My mom had a refrigerator magnet that said, “I must learn to say NO”.
It was hard for her to say NO when people from a group would ask for her assistance. People loved her spirit and her passion to help others. I don’t know if she bought that magnet or if someone gave it to her. She would always be glad to help, but she knew her personal time was just as precious. It was the special time with family and friends that gave her the strength to be so highly involved with these important causes and groups.
My life has mirrored my mother’s in some respects. I share her passion to be involved. My immediate passion is the care and safety of my husband and his father. I will always be available to help them and care for them.

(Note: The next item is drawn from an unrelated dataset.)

{"compound": "CuCdGaS3", "space_group": "Cm", "method": "HSE", "remark": "doubtful", "directionally averaged hole effective mass (harmonic mean) [m_e]": 0.487}
{"compound": "Li2HgSiS3Te", "space_group": "Cm", "method": "r²SCAN", "directionally averaged hole effective mass (harmonic mean) [m_e]": 1.020}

I need to remind myself that it’s okay to say NO, but how is it possible for a 24/7 caregiver to say NO to a loved one when everything that loved one needs is dependent on YOU?

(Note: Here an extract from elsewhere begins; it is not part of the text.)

Hf2MoB2 [Cmmm] by PBEsol -> ω_log 21.4 meV, defect-free London length λL 40 nm, intrinsic coherence length ξ0 1103 nm, twice the first moment of the Eliashberg function α²F(ω) 375 meV²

I need a different magnet that says, “I must learn to say YES”. I need to tell myself that it’s okay to say YES to getting help with my caregiving responsibilities. It’s okay to say YES to substitute caregivers. It’s okay to say Yes to free time for ME. It’s okay to say YES to time with friends and family who have probably grown tired of hearing me say NO to them too often.
We, as caregivers, need to start reminding ourselves that it’s okay to get help for ourselves. For me, I’m going to start with a minimal commitment of just a few hours a week. This is time for me to get groceries or just be out of the house. This is time for me to gather strength so I may continue being an awesome caregiver.
I know that caregiving guilt is real because I feel it. Do you feel it, too? I’m trying to find that delicate balance in my caregiving role. I’m trying to say YES to friends and family more often. I’m trying to say YES to myself more. I’m trying…Will you try, too?